We had no weapons, pepper spray, or any protective gear other than our training and wits. The instructors told to not to bother climbing a tree due to the bear's speed and climbing ability. I knew this from hanging our food nightly in a bear bag thirty feet up a tree. Fear made me think about climbing a tree anyway, but I remembered my friend Carter. My classmates Carter and Marybeth made this trip one of the best trips of my then 30 year life I ever had. I would not leave a friend behind. My military training echoed in my memory about never leaving anyone behind. I remembered being awed by one of my army team mates dragging a downed soldier with him over a mountain.

The bear was on us before we could run. It came within 2-3 feet of us and stopped. The bear raised its right front paw at us and growled like a warning. I could hear the deep guttural growl. I could see the large sharp teeth. I could feel the spit hit my face as the bear growled. I could smell the bear’s wet fur giving it a wet dog smell. My classmate got behind me using me as a human shield.

My last possible thought was, “If the bear rips your throat out you're dead, but if it rips your arm off, they can perform a tourniquet.”

At the last possible second my instincts made me pull my arms up in a boxing stance as I widened my leg stance and brought my balled up clenched fists up on front of my face. I figured I'd go out fighting as fear made me get mad. I’d dealt with bullies as a kid and I was beginning to think of the bear as a bully who was about to kick my butt.

 The bear grabbed the cub and took off. I was so scared I could not move. We both were shaking violently from the adrenalin dump. I could hear the waterproof nylon we were wearing making a fwip, fwip, fwip sound from our shaking like leaves in a storm. I turned my head slowly towards the right leaning over my shoulder talking out of the corner of my mouth thinking that the bear might see my mouth moving. I spoke quietly thinking the bear would hear me and come back.
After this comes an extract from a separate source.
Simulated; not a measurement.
{"molecule": "allyl", "what": "The cross section and rate for the ionisation of allyl radical by electrons, with its polarisability, in the gas", "formula": "C3H5", "smiles": "[CH2]C=C", "about": "Each species is calculated as one molecule in vacuum, in its lowest form found. Molecules are chosen to fill series, and some have never been made.", "series": ["The ions of hydrocarbon radicals, in the gas"], "method": {"structure": "The lowest form found of the neutral, a doublet, from starts that the learned potential OrbMol-v2 proposed. It was relaxed in ωB97X-D3(BJ), in PySCF.", "cross_section": "The binary-encounter-Bethe (BEB) model of Kim and Rudd (Phys. Rev. A 50, 3954), a formula with no fitted constant, on the binding and kinetic energies of Hartree–Fock orbitals from PySCF 2.15.1. Those are in def2-TZVP. The highest level is moved to ωB97M-V's vertical ionisation energy, and the others keep Hartree–Fock's, which are often too deep. The rates depend strongly on those levels, so they're rougher than the peak. It's the total over all the ions that a collision gives, but leaves out excitation followed by autoionisation.", "dipole_and_polarisability": "ωB97M-V without its VV10 term, in PySCF, with all electrons in x2c-TZVPPall and diffuse functions. The polarisability is the electronic part alone, from the dipole in small static fields."}, "checks_against_measurements": ["On 21 measured peak cross sections of main-group molecules (organics, etchants and a few radicals), BEB is off by a mean of 1.41 Å² (15.7%), which passes the limit of 20% that was set beforehand, as do its trends. Its mean signed error is -9.7%, and its largest is 3.71 Å². Its differences between related molecules are 37% off, and 21 of the 22 that are clearly not zero have the right sign.", "The rates, and the cross sections away from the peak, aren't checked.", "On 16 measured polarisabilities (of hydrides, halides, three metallocenes and OsO4), ωB97M-V is off by a mean of 0.31 Å³ (3.6%), which passes the limit of 6% that was set beforehand, as do its trends. It had no case like this one, so this counts as unchecked."], "vertical_ionisation_energy_eV": {"ωB97M-V": 8.0, "PBE0-D3(BJ)": 8.17, "r²SCAN-D4": 8.28, "B2GP-PLYP-D3(BJ)": 7.96, "CCSD(T)": 8.08}, "Hartree–Fock_orbitals_[binding_eV,kinetic_eV,electrons]": [[9.1, 31.7, 1, "moved to the ionisation energy"], [11.0, 26.6, 1], [12.6, 26.8, 1], [13.8, 30.7, 2], [14.6, 32.7, 2], [16.3, 32.3, 2], [17.7, 27.1, 2], [20.5, 32.5, 2], [23.8, 37.9, 1], [25.7, 39.5, 1], [29.1, 40.3, 2], [305.4, 435.9, 6]], "BEB_cross_section_Å²": {"10 eV": 0.23, "12 eV": 0.505, "15 eV": 1.13, "20 eV": 2.62, "30 eV": 4.99, "50 eV": 6.99, "70 eV": 7.4, "100 eV": 7.19, "200 eV": 5.67, "500 eV": 3.3, "1000 eV": 2.0}, "its_peak": {"eV": 74, "Å²": 7.4}, "BEB_rate_coefficient_for_Maxwellian_electrons_m³_per_s": {"kT = 2 eV": {"value": 2.9e-16, "with_the_methods'_highest_and_lowest_ionisation_energies": [2.5e-16, 3e-16]}, "kT = 3 eV": {"value": 1.8e-15, "with_the_methods'_highest_and_lowest_ionisation_energies": [1.7e-15, 1.8e-15]}, "kT = 5 eV": {"value": 1e-14, "with_the_methods'_highest_and_lowest_ionisation_energies": [9.9e-15, 1e-14]}, "kT = 10 eV": {"value": 5.1e-14, "with_the_methods'_highest_and_lowest_ionisation_energies": [5e-14, 5.1e-14]}}, "in_ωB97M-V": {"dipole_moment_D": 0.05, "mean_polarisability_Å³": 6.31}, "atoms_in_ωB97X-D3(BJ)_Å": "C 0.000 0.000 0.000; C 1.045 -0.880 0.199; C 2.379 -0.522 0.183; H -1.031 -0.332 0.022; H 0.188 1.052 -0.185; H 0.802 -1.925 0.381; H 3.162 -1.251 0.346; H 2.675 0.507 0.006", "run_times": ["ωB97X-D3(BJ) relaxations of a neutral species, with its vibrations, and its single points in four functionals and with spin–orbit coupling, and its ions at that structure, its Hartree–Fock orbitals and its dipole in small fields, in PySCF (8 atoms): 275 s on 4 vCPUs (AMD EPYC)."]}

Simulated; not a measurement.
{"formula": "MgZr5", "space_group": "P4/mmm", "property": "orbital make-up of the electronic states", "method": {"name": "r²SCAN, with Löwdin's projections of the states", "program": "our DFT code", "known_error": "In our tests on 61 crystals, our DFT code and VASP agreed within 0.05 eV on a centre and 1 point on a share nine times in ten, but another choice of orbitals often changes a share by 10 to 60% of itself, and typically moves a centre by 0.1 eV, or by 0.3 for an early metal's d and 0.7 for a metal's p."}, "notes": ["Our DFT code projects the states on free atoms' orbitals, made orthogonal by Löwdin's method, and our own script averages over energy, so counts and shares are approximate.", "A shell's centre is the mean energy of the middle 80% of its filled states, over all its element's atoms, and its marks are the means around their 10% and 90% points. Its count includes its share of the bonds, so a formally empty shell has one too.", "Energies are from the Fermi level, and states are counted down to −17 eV. A shell may have gaps between its marks, so its centre is a mean and needn't be a level. Weight in a distant band can pull a mark far out, and the centre too.", "Densities of states are of both spins, and are converged to about 5%, except beside narrow peaks and in dips. Those at the Fermi level are averaged over about 0.1 eV, so beside a steep edge they take in its tail.", "The rest of the states lies in shells that aren't named, such as most elements' outer s, or in no orbital, as between the atoms. Most metals' empty p shells aren't projected on, so their neighbours' counts and shares take in part of that weight."], "structure": {"cell": {"a": 3.169, "c": 13.856}, "sites": [["Mg", "1a", 0, 0, 0], ["Zr", "1d", 0.5, 0.5, 0.5], ["Zr", "2g", 0, 0, 0.3349], ["Zr", "2h", 0.5, 0.5, 0.1723]], "relaxed_in": "r²SCAN", "starting_structure": "a calculated one from the Alexandria database"}, "values": {"filled_shells": {"Zr 4d": {"electrons_per_atom": 3.2, "centre_eV": -1.4, "lower_mark_eV": -2.7, "upper_mark_eV": -0.3}}, "states_at_the_fermi_level_per_eV_per_atom": 1.18, "mean_states_per_eV_per_atom_in_ranges_from_the_fermi_level": {"−1.5 to 0 eV": 1.11, "−0.3 to 0 eV": 1.11, "0 to 0.3 eV": 1.0, "0 to 1.5 eV": 1.22}, "shares_at_the_fermi_level_percent": {"Zr 4d": 81, "the rest": 19}, "states_at_the_fermi_level_per_eV_per_atom_of_its_element": {"Zr 4d": 1.15}}, "ground_state": {"method": "r²SCAN", "program": "our DFT code", "energy_above_hull_meV_per_atom": 49, "magnetic_order": "none"}, "notes_on_the_results": {"notes": ["Within 1.5 eV of the Fermi level the density of states, per eV and atom and averaged over about 0.1 eV, is highest (1.44) at +1.30 eV. Within 1.5 eV of the Fermi level it is lowest (0.91) at −1.15 eV."]}, "run_times": {"this_property": ["Our DFT code, r²SCAN single point with density of states (6 atoms, 363 k-points, 2,205-point k-mesh for the density of states): 31 s on 4 vCPUs (AMD EPYC)."]}}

We stood there shaking for a minute or two before I said, "Carter, start walking backwards slowly."

We walked backwards painstakingly slowly for fifty paces like cartoon characters out of a Saturday morning cartoon mystery. Somehow I got it into my head that the bear was going to come back of we weren't quiet. Fear does weird things to people. I was involved in a police shooting six months earlier, so I was familiar with the effects of adrenalin regarding the body's fight or flight response. I knew about visual acuity, auditory exclusion, and loss of fine motor skill. I tried to concentrate on slowing my breathing to keep my wits.

After fifty paces walking backwards, I leaned over my shoulder and said, "Carter, turn around and run."

Carter and I ran back to our classmates as fast as we could. I looked over my shoulder several times to make sure Carter was still with me. We got back to our classmates and briefed them on what happened. They weren't sure what to make of our tale. There were no accusations, but the looks on their faces showed doubts. We discussed it over and over like people do after being involved in a serious incident until our three instructors showed up.

We told the instructors our story. They were surprised, but interested. Mark suggested we return to the encounter site to look for any evidence on what had happened. At the bear encounter site we looked for any evidence.

Mark was the first to notice the bear tracks as he said, "Wow, look at the size of those tracks."

He held his hand over the front paw tracks where the bear stopped after coming towards us. Mark's hand was dwarfed compared to the track below it. The front tracks were deeper than the rear tracks as the bear shifted weight from stopping so fast going from a full gallop to a complete stop.

The tracks made me feel better because our story was validated. Our instructors were excited as they told us we would be the school's first documented case of a bear false charge. We were just excited to have survived the ordeal.